By Charisma L. Miller, Esq.
Brooklyn Daily Eagle
Be careful how you get your future spouse to sign a prenuptial agreement, a Brooklyn court warns.
In an unprecedented decision, the Brooklyn Appellate Court panel unanimously ruled to throw out a prenuptial agreement between a multimillionaire and his wife on the grounds that the agreement was fraudulently induced. This move shocked even the most seasoned Brooklyn matrimonial lawyers.
Prenuptial agreements are cynically described as “weapons” that a spouse may use in a contested divorce proceeding. In short, a prenuptial agreement, or prenup, is a written contract created prior to marriage. The prenup generally outlines all of the property each person owns and specifies what each person's property rights will be in the event the marriage is dissolved.
The 1998 marriage between Elizabeth and Peter Petrakis appeared to be a fairytale. Peter Petrakis earned his money in smoke shops and real estate to the tune of $20 million.
After a few years of marriage, the couple called it quits. There was a hurdle in the contested divorce: Elizabeth Petrakis signed a prenup stating that in the event of a divorce, Peter Petrakis would keep everything that is in name.
For years, Elizabeth Petrakis asserted that she was coerced into signing the prenup stating that her soon-to-be husband threatened to call off the wedding if she did not sign.

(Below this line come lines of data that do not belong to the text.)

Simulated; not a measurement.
{"formula": "YAu8Zn4", "space_group": "I4/mmm", "property": "Bader charges", "method": {"name": "r²SCAN, with Bader's analysis of the density", "program": "our DFT code", "known_error": "In our tests on over 100 crystals, our DFT code's and VASP's mean charges of an element differed by 0.01 e in the median, and by about 0.3 e at most, in perchlorates, where our DFT code's match a calculation with all the electrons."}, "notes": ["A Bader charge is not an oxidation state: in a salt it's usually smaller, and in an alloy it also counts how the atoms share the space.", "Our own script averages the atoms' charges, and gives any maximum of the density on a bond between two like atoms of a non-metal or metalloid to those atoms.", "Electrons between the atoms, as in an electride, count as an atom's unless the density has a maximum there.", "The values leave out spin–orbit coupling."], "structure": {"cell": {"a": 9.179, "c": 5.359}, "sites": [["Y", "2a", 0, 0, 0], ["Au", "8i", 0.3314, 0, 0], ["Au", "8j", 0.2827, 0.5, 0], ["Zn", "8f", 0.25, 0.25, 0.25]], "relaxed_in": "r²SCAN", "starting_structure": "a calculated one from the Alexandria database"}, "values": {"mean_charges_e": {"Y": 1.92, "Au": -0.51, "Zn": 0.54}, "mean_basin_volumes_Å3": {"Y": 15.1, "Au": 20.6, "Zn": 11.4}}, "ground_state": {"method": "r²SCAN", "program": "our DFT code", "energy_above_hull_meV_per_atom": 1, "magnetic_order": "none"}, "run_times": {"this_property": ["Our DFT code, r²SCAN single point with Bader charges (13 atoms, 384 k-points): 41 s on 4 vCPUs (AMD EPYC)."]}}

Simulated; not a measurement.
{"formula": "La3PtAg", "space_group": "P-1", "property": "plasma frequency and Fermi velocity", "method": {"name": "r²SCAN", "program": "The DFT code and BoltzTraP2 26.3.1", "known_error": "In our tests on 28 metals, its plasma frequencies missed the measured ones by 13% in the median and were mostly too high, most of all in the magnets Fe and FeSn, at 1.7 and 2.6 times the measured."}, "notes": ["BoltzTraP2 interpolated the bands from 2928 irreducible k-points. The sums over the Fermi surface are at 300 K, without spin–orbit coupling. The plasma frequency is Drude's, unscreened. All electrons are taken to have one mean free path λ, which isn't calculated. Correlations that make electrons heavier are left out."], "structure": {"cell": {"a": 5.892, "b": 6.832, "c": 8.385, "alpha": 99.37, "beta": 102.25, "gamma": 112.6}, "sites": [["La", "2i", 0.0648, 0.2, 0.3226], ["La", "2i", 0.2951, 0.8182, 0.1209], ["La", "2i", 0.3215, 0.4509, 0.7457], ["Pt", "2i", 0.2365, 0.1868, 0.9883], ["Ag", "2i", 0.3565, 0.7697, 0.4902]], "relaxed_in": "r²SCAN", "starting_structure": "a calculated one from the Alexandria database"}, "values": {"plasma_frequency_eV": 2.29, "rms_fermi_velocity_1e5_m_per_s": 2.6, "resistivity_times_mean_free_path_1e-16_ohm_m2": 26.2, "lowest_plasma_frequency_eV": 2.07, "highest_plasma_frequency_eV": 2.42, "resistivity_times_mean_free_path_along_best_axis_1e-16_ohm_m2": 23.6, "resistivity_times_mean_free_path_along_worst_axis_1e-16_ohm_m2": 31.2}, "ground_state": {"method": "r²SCAN", "program": "dft", "energy_above_hull_meV_per_atom": 65, "magnetic_order": "none", "kind_of_order_is_decided_in_this_method": false}, "notes_on_the_results": {"notes": ["The plasma frequency is 2.42 eV at 24° from [01−1], 2.37 at 7° from a and 2.07 at 15° from [111], with a root mean square of 2.29. On their own k-mesh, these sums have 0.87 states per eV and atom at the Fermi level.", "The resistivity times λ is 23.6 × 10⁻¹⁶ Ω m² at 15° from [01−1], 24.8 at 12° from a and 31.2 at 15° from [111], with a harmonic mean of 26.2."]}, "run_times": {"this_property": ["r²SCAN single point with band energies, 9 runs (10 atoms, 168 k-points): from 12 s (bands at 141 k-points) to 1.7 min (bands at 1,042 k-points) on 16 vCPUs, summing to 6.9 min.", "BoltzTraP2, band interpolation and Boltzmann transport, 4 runs (10 atoms): from 2 s (7 bands, 141 irreducible k-points) to 46 s (8 bands, 2,928 irreducible k-points) on 4 vCPUs (AMD EPYC), summing to 58 s.", "Together these used 1.9 vCPU-hours."]}}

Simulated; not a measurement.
{"formula": "Y2Mo4O15", "space_group": "P2_1/c", "property": "effective masses", "method": {"name": "r²SCAN without spin–orbit coupling or phonons, as the bare bands' conductivity masses, averaged over each edge's carriers at 300 K", "program": "The DFT code and BoltzTraP2 26.3.1"}, "notes": ["A carrier's mass is the harmonic mean over directions.", "The distance to the next band is the least at one k-point, among the states within 0.1 eV of the edge.", "A density-of-states mass gives the effective density of states at 300 K, and can lie under the conductivity mass where a band isn't parabolic.", "Coordinates of k are in the reciprocal axes of the conventional cell.", "The remaining notes are on the crystal's structure and ground state.", "In a wide-gap oxide of Ti, V, Nb, Ta, Mo or W, the gap in r²SCAN is typically 0 to 15% below the measured edge of absorption, by our tests."], "caution": "Some of these results are doubtful; see the notes after them.", "values": {"electron_mass_mₑ": 4.6, "electron_masses_by_direction_mₑ": {"at 4° from the normal to the ab plane": 3.3, "along b": 4.3, "at 4° from a": 8.5}, "electron_density_of_states_mass_mₑ": 3.4, "effective_density_of_conduction_states_at_300_K_per_cm3": 1.6e+20, "conduction_bottom_at": "Γ", "distance_to_the_next_conduction_band_eV": 0.03, "hole_mass_mₑ": 12, "hole_masses_by_direction_mₑ": {"along a": 6.4, "along b": 14, "normal to the ab plane": 37}, "hole_density_of_states_mass_mₑ": 12, "effective_density_of_valence_states_at_300_K_per_cm3": 1.1e+21, "valence_top_at": "zone-boundary point k = (0.5, 0, 0)", "distance_to_the_next_valence_band_eV": 0.0}, "structure": {"cell": {"a": 6.819, "b": 9.604, "c": 10.588, "beta": 105.27}, "sites": [["Y", "4e", 0.2891, 0.023, 0.7246], ["Mo", "4e", 0.1197, 0.0962, 0.1551], ["Mo", "4e", 0.4196, 0.7434, 0.9893], ["O", "2a", 0, 0, 0], ["O", "4e", 0.0523, 0.0292, 0.2913], ["O", "4e", 0.1107, 0.2227, 0.6461], ["O", "4e", 0.2558, 0.6352, 0.3843], ["O", "4e", 0.2815, 0.6528, 0.0821], ["O", "4e", 0.3768, 0.0567, 0.1812], ["O", "4e", 0.3801, 0.168, 0.9006], ["O", "4e", 0.4791, 0.1267, 0.604]], "relaxed_in": "r²SCAN", "starting_structure": "a measured one from the Crystallography Open Database"}, "ground_state": {"method": "r²SCAN", "program": "dft", "energy_above_hull_meV_per_atom": 0, "magnetic_order": "none"}, "notes_on_the_results": {"on_the_method": {"known_error": "We have no test on bands as narrow as its electrons' and holes', whose masses depend strongly on the functional, and whose real carriers often hop as small polarons."}}, "run_times": {"this_property": ["r²SCAN single point with band energies, 5 runs (42 atoms, 20 k-points): from 14 s (bands at 28 k-points) to 5.6 min (bands at 320 k-points) on 16 vCPUs, summing to 14 min.", "BoltzTraP2, band interpolation and Boltzmann transport (42 atoms, 18 bands, 322 irreducible k-points): 7 s on 4 vCPUs (AMD EPYC).", "Together these used 3.7 vCPU-hours."]}}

“He told me he would rip it up as soon as we had kids,” Elizabeth told the New York Post. Three children later, the prenup was still intact.

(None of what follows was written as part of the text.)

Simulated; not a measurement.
{"formula": "FeCo3", "space_group": "Imma", "property": "plasma frequency and Fermi velocity", "method": {"name": "r²SCAN", "program": "The DFT code and BoltzTraP2 26.3.1", "known_error": "In our tests on 28 metals, its plasma frequencies missed the measured ones by 13% in the median and were mostly too high, most of all in the magnets Fe and FeSn, at 1.7 and 2.6 times the measured."}, "notes": ["BoltzTraP2 interpolated the bands from 927 irreducible k-points. The sums over the Fermi surface are at 300 K, without spin–orbit coupling. The plasma frequency is Drude's, unscreened. All electrons are taken to have one mean free path λ, which isn't calculated. Correlations that make electrons heavier are left out.", "These are the figures of the magnetic order that is given, and can change much with that order.", "The remaining notes are on the crystal's structure and ground state.", "r²SCAN puts the magnetic metals Cr, Fe and Co too low in energy beside many of their compounds, so one that has been made can seem unstable, most of all where that element is among its competing phases.", "r²SCAN can give a metal moments that are too large, or that the real one lacks, and can choose the wrong order."], "structure": {"cell": {"a": 2.815, "b": 3.988, "c": 15.935}, "sites": [["Fe", "4e", 0, 0.25, 0.0629], ["Co", "4e", 0, 0.25, 0.3138], ["Co", "4e", 0, 0.25, 0.5628], ["Co", "4e", 0, 0.25, 0.8106]], "relaxed_in": "r²SCAN", "starting_structure": "a calculated one from the Alexandria database"}, "values": {"plasma_frequency_eV": 6.87, "rms_fermi_velocity_1e5_m_per_s": 5.61, "resistivity_times_mean_free_path_1e-16_ohm_m2": 7.56, "lowest_plasma_frequency_eV": 6.33, "highest_plasma_frequency_eV": 7.14, "resistivity_times_mean_free_path_along_best_axis_1e-16_ohm_m2": 6.34, "resistivity_times_mean_free_path_along_worst_axis_1e-16_ohm_m2": 11.5, "spin_polarisation_of_current_percent": 61}, "ground_state": {"method": "r²SCAN", "program": "dft", "energy_above_hull_meV_per_atom": 3, "magnetic_order": "ferromagnetic"}, "notes_on_the_results": {"notes": ["The plasma frequency is 7.14 eV along b, 7.12 along a and 6.33 along c, with a root mean square of 6.87.", "The resistivity times λ is 6.34 × 10⁻¹⁶ Ω m² along b, 6.59 along a and 11.5 along c, with a harmonic mean of 7.56.", "The mean plasma frequency is 6.17 eV for the majority spin and 3.03 eV for the minority spin, which add in squares. In these sums the two spins have 0.13 and 0.51 states per eV and atom, with root-mean-square velocities of 11.3 and 2.77 × 10⁵ m/s. With one relaxation time, the current's spin polarisation is 61%, in favour of the majority spin."]}, "run_times": {"this_property": ["r²SCAN single point with band energies, 7 runs (8 atoms, 1,200 k-points, spin-polarised): from 16 s (bands at 142 k-points) to 29 s (bands at 309 k-points) on 16 vCPUs (AMD EPYC), summing to 2.8 min.", "BoltzTraP2, band interpolation and Boltzmann transport, 3 runs (8 atoms, 19 bands): from 31 s (142 irreducible k-points) to 51 s (927 irreducible k-points) on 4 vCPUs (AMD EPYC), summing to 1.9 min.", "Together these used 53 vCPU-minutes."]}}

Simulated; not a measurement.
{"material": "amorphous Si₄₃H₃₈C₁₉ at 2.251 g/cm³", "nominal_atomic_percent": {"C": 19.0, "H": 38.0, "Si": 43.0}, "how_its_cells_were_made": "Learned potentials (NEPs) cooled 6 melts of about 137 atoms (starting temperature 3300 K) at 7.1 K/ps, at the stated density. Of several coolings of each, the amorphous one of lowest energy was annealed by the learned potential PET-MAD. The amorphous ones were 1 from NEP89. VASP, in r²SCAN+rVV10 without spin, then relaxed each glass's atoms at 0 K. Springs hindered gas molecules from forming while it was hot. The density is an input. So fast a quench leaves far more dangling bonds than a real film has, and the composition may really crystallise or unmix.", "caution": "Some of these results are doubtful; see the notes after them.", "remarks": ["Some of these results are doubtful; see the notes after them."], "no_result": "Its thermal conductivity was to be calculated by the theory of Allen and Feldman, in r²SCAN+rVV10 by our DFT code. Our mean needs 3 amorphous cells with a value, and it had 1.", "notes_on_the_results": {"caution": ["Some or all of this glass's cells have partly unmixed, into domains about as wide as a cell. So the values can depend on the cell's size, and needn't be a uniform glass's."], "remarks": ["5 of the 6 melts ended with crystallites or stacked layers, and are left out.", "The cells together hold free molecules, which a real film might lose: 2 CH4."]}, "run_times": ["r²SCAN+rVV10 relaxation, perturbation theory and Allen–Feldman sums in our DFT code (137 atoms): 1,064 s on 16 vCPUs (AMD EPYC)."]}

The court, siding with Elizabeth’s contention that she was coerced into signing the prenup, found Peter Petrakis’ “credibility to be suspect,” and thus invalidated the prenup.
“I’m utterly surprised. I’m actually quite shocked,” Brooklyn attorney Peter C. Lomtevas said of the ruling. For many matrimonial attorneys, it is rare that they face an invalidated prenup.

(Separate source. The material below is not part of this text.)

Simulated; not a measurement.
{"formula": "LaMnC", "space_group": "P4/nmm", "property": "electric field gradients and quadrupole couplings", "method": {"name": "r²SCAN+rVV10", "program": "dft", "known_error": "In our tests on 74 crystals, none a known magnet or with a U, 83 quadrupole couplings lay typically 10% from the measured ones, but small ones can be far off, and in four salts with nearly degenerate d orbitals Fe's Mössbauer splittings were mostly 1.6 to 3 times too large."}, "notes": ["The gradients are for atoms at rest. Vzz is the tensor's principal value of largest size. A coupling is the size of eQVzz/h, for the isotope's tabulated quadrupole moment Q (Stone, IAEA, INDC(NDS)-0833, 2021).", "The gradients are those of the magnetic state, whose order, uneven filling of the orbitals or slight distortion can give a site a gradient or an asymmetry that the structure's symmetry forbids. Where it makes a site's atoms differ, the largest is given. An NQR line leaves out the hyperfine field of that order, which would split it.", "The remaining notes are on the crystal's structure and ground state.", "r²SCAN+rVV10 can give a metal moments that are too large, or that the real one lacks, and can choose the wrong order."], "caution": "Some of these results are doubtful; see the notes after them.", "structure": {"origin_choice": 2, "cell": {"a": 3.416, "c": 8.945}, "sites": [["La", "2c", 0.25, 0.25, 0.2899], ["Mn", "2a", 0.75, 0.25, 0], ["C", "2c", 0.25, 0.25, 0.8754]], "relaxed_in": "r²SCAN+rVV10", "starting_structure": "a calculated one from the Alexandria database"}, "values": {"sites": {"La": {"Vzz_1e21_V_per_m2": -19.8, "asymmetry": 0.0, "isotope": "139La", "quadrupole_coupling_size_MHz": 98.4, "highest_NQR_line_MHz": 21.1}, "Mn": {"Vzz_1e21_V_per_m2": 3.47, "asymmetry": 0.0, "Vzz_axis": "along c", "isotope": "55Mn", "quadrupole_coupling_size_MHz": 27.7, "highest_NQR_line_MHz": 8.3}, "C": {"Vzz_1e21_V_per_m2": 0.33, "asymmetry": 0.0}}}, "ground_state": {"method": "r²SCAN+rVV10", "program": "dft", "energy_above_hull_meV_per_atom": 50, "magnetic_order": "ferromagnetic", "kind_of_order_is_decided_in_this_method": false}, "notes_on_the_results": {"notes": ["By Löwdin's projections, Mn's d orbitals hold 5.77 electrons, and dxy + dx²−y² − (dxz + dyz)/2 − dz² is +0.02, with z along the axis of Vzz. These counts move charge from anions to cations, so they compare only between sites with like neighbours, and to about 0.03 electron. A positive imbalance makes Vzz more positive, but uneven p orbitals, which aren't counted, often outweigh it.", "At La and C, a coarser mesh of k-points may change the gradient by up to a quarter, or by 0.04 × 10²¹ V/m² where it is small.", "The remaining notes are on the crystal's structure and ground state.", "The magnetic order is undecided, since the lowest states are too close to rank with confidence."]}, "run_times": {"this_property": ["r²SCAN+rVV10 single point with electric field gradients, 2 runs (6 atoms, spin-polarised): 23 s (1,690 k-points) and 61 s (3,888 k-points) on 16 vCPUs (Intel Xeon).", "r²SCAN+rVV10 single point (6 atoms, 800 k-points, spin-polarised): 51 s on 4 vCPUs (Intel Xeon).", "Together these used 26 vCPU-minutes."]}}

“Prenups aren’t vacated all that often,” said attorney Louis Sternberg. “This is a very new approach. Prenups are supposed to be hard to overturn.”
But not all attorneys are convinced that the ruling was unpredictable or that shocking. “There are very fact specific reasons why a prenuptial agreement would be overturned,” advised attorney Steven D. Cohn. “One factor being if the agreement was signed as a result of force or duress.”
Divorce attorney Jennifer Garcia agreed. “What [Ms. Petrakis] argued is that there was some kind of undue influence,” Garcia elucidated. “She signed the prenup four days before the wedding. That is too close to the date of the marriage, and that is why the prenup was thrown out.”
New law or not, it is clear that attorneys will be altering their strategy when advising couples pre-marriage. “If we see this sort of thing continuing then attorneys will certainly start putting extra precautions into prenuptial agreements,” said Alexander Yakov Tsiring, Esq.
Lomtevas gave a word of caution to attorneys and their clients: “If a prenup no longer protects you, what do you do with your money?”